Why Scottish Criminal Trials Work Differently
Scotland has its own criminal justice system, separate from England and Wales, with its own courts, its own prosecutor and its own rules of evidence. Serious criminal cases (solemn procedure) are tried before a judge and jury in the High Court of Justiciary or the Sheriff Court. Less serious cases go through summary procedure, decided by a judge alone with no jury.
Prosecutions are brought by the Crown Office and Procurator Fiscal Service (COPFS), Scotland's independent public prosecution service, acting on behalf of the Lord Advocate. There is no route by which a private individual personally decides whether a case goes to trial or chooses a jury; that decision belongs to the prosecutor.
15 Jurors: The Largest Criminal Jury in the World
A Scottish solemn jury is empanelled with 15 members, more than the 12 used in England, Wales and Northern Ireland, and more than almost any other jury system in the world. If jurors are discharged during the trial, for example through illness, the trial can continue as long as the number does not fall below 12.

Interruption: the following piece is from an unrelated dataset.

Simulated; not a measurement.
{"formula": "BaMg5Ge2", "space_group": "Immm", "property": "optical response and colour of a metal", "method": {"name": "r²SCAN", "program": "dft", "known_error": "In our tests on 21 metals, its reflectance near 633 nm missed the measured one by 4 percentage points in the median, but by 19 to 28 in copper, TiN and AuAl₂, and in an earlier test by 38 in VN."}, "notes": ["The spectrum is that of independent particles, without local fields or spin–orbit coupling. The free electrons' damping isn't calculated, but taken as 0.1 eV. The transitions between bands are smeared by 0.1 eV, and their lifetimes, which would smooth peaks and dips, are left out.", "A reflectance is a flat surface's at normal incidence, and the colour is that of its mirror reflection in daylight. They and ε are means over polarisations. The film is free-standing and has that mean ε, and the sunlight is AM1.5G. The sphere is far smaller than the wavelength, and a value for a range is a mean over photon energy.", "The lowest plasmon is taken as the first energy at which ε₁ rises through zero with an ε₂ under 2, or under 5 if that zero is sharp. The strongest peak of energy loss can lie far higher. Over 8 eV ε₁ often grazes zero, so the plasmon can be many eV wide, and another zero could have counted. Its energy hasn't been tested against measurement."], "values": {"unscreened_plasma_energy_of_free_electrons_eV": 1.88, "least_unscreened_plasma_energy_over_polarisations_eV": 1.6, "polarisation_of_plasmon_and_onset": "along b", "lowest_plasmon_eV": 11.29, "interband_onset_eV": null, "reflectance_percent": {"450 nm": 58, "550 nm": 55, "633 nm": 52, "650 nm": 52}, "permittivity_at_633_nm": {"ε1": 11, "ε2": 24}, "interband_ε2": {"0.5 eV": 27, "0.75 eV": 25, "1 eV": 27, "1.25 eV": 22, "1.5 eV": 23, "2 eV": 25, "3 eV": 19, "5 eV": 3.8}, "colour_CIELAB": {"L*": 79, "a*": -1, "b*": -3, "C*": 3}, "sunlight_absorbed_by_an_opaque_piece_percent": 46, "daylight_through_a_10_nm_film_percent": 17, "width_of_hyperbolic_range_eV": 0.0, "absorption_of_a_small_sphere_in_water_um2_per_um3": {"400 to 700 nm": 11, "700 to 1350 nm": 4.0}, "mean_interband_ε2_from_800_to_2500_nm": 25}, "structure": {"cell": {"a": 4.401, "b": 8.099, "c": 10.891}, "sites": [["Ba", "2a", 0, 0, 0], ["Mg", "2d", 0.5, 0, 0.5], ["Mg", "8l", 0, 0.1838, 0.3488], ["Ge", "4j", 0.5, 0, 0.2485]], "relaxed_in": "r²SCAN", "starting_structure": "a calculated one from the Alexandria database"}, "ground_state": {"method": "r²SCAN", "program": "dft", "energy_above_hull_meV_per_atom": 27, "magnetic_order": "none"}, "notes_on_the_results": {"notes": ["The free electrons' plasma energy is 1.88 eV (1.6 along a, 2.0 along b and 2.0 along c). The plasmon is given for light polarised along b, where the crystal conducts best. That polarisation's ε₁ first rises through zero at 0.25 eV, but with an ε₂ of 42 that is too damped to count as a plasmon. The lowest zero that is sharp, or has little loss, is the plasmon at 11.29 eV.", "Up to 8 eV, the mean ε₂ of the transitions between bands has local peaks of 29 at 0.4 eV and 27 at 2.1 eV. For light polarised along b, the ε₂ of the transitions between bands is already over 1 at 0.3 eV, the lowest energy that is looked at, so no onset is given. A clear window, in which it stays under 1 just above the plasmon, is looked for only where the plasmon lies under 5 eV.", "At 633 nm, depending on the polarisation, it reflects 55% along a, 55% along b and 47% along c, a contrast of 7 points by the unrounded values.", "The absorption of a small sphere of it in water has no strong, clear peak between 0.5 and 5 eV, but rises to 121 μm² per μm³ by 5 eV. The sphere's plasmon needs ε₁ near −3.5 and a small ε₂.", "From 2.22 eV to 2.83 eV, ε₁ is negative for one polarisation and positive for another. But to count as hyperbolic it has to be larger in size than ε₂ in both, and no such range is 0.05 eV wide. Within that stretch it comes nearest at 2.45 eV, where ε is 0.67 + 23i along a, −4.5 + 26i along b and 3.6 + 21i along c."]}, "run_times": {"this_property": ["r²SCAN single point with independent-particle optics (8 atoms, 320 k-points, 80-point k-mesh for the optics, 105 bands, k·p interpolation between the k-points): 82 s on 4 vCPUs (AMD EPYC)."]}}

The 1 January 2026 Change: From Three Verdicts to Two
For roughly three centuries, a Scottish jury could return one of three verdicts: guilty, not guilty, or not proven. Not proven acquitted the accused in exactly the same way as not guilty, but without the same finding, and it had long been criticised as confusing for jurors and difficult for both complainers and acquitted defendants to live with.
The Victims, Witnesses, and Justice Reform (Scotland) Act 2025 (asp 2025/12), which received Royal Assent on 30 October 2025, abolished the not proven verdict. Sections 65 and 66 of the Act were brought into force on 1 January 2026, by the Victims, Witnesses, and Justice Reform (Scotland) Act 2025 (Commencement No. 1 and Transitional Provision) Regulations 2025 (SSI 2025/393).
The practical effect: for any criminal trial that starts on or after 1 January 2026, a Scottish jury can return only two verdicts, guilty or not guilty. Not proven is no longer an option for those trials.
The Transitional Saving: Some Trials Still Use the Old System
This change is not retrospective, and that distinction matters. The commencement regulations include a transitional and saving provision so that a trial already under way before 1 January 2026 is not disrupted partway through.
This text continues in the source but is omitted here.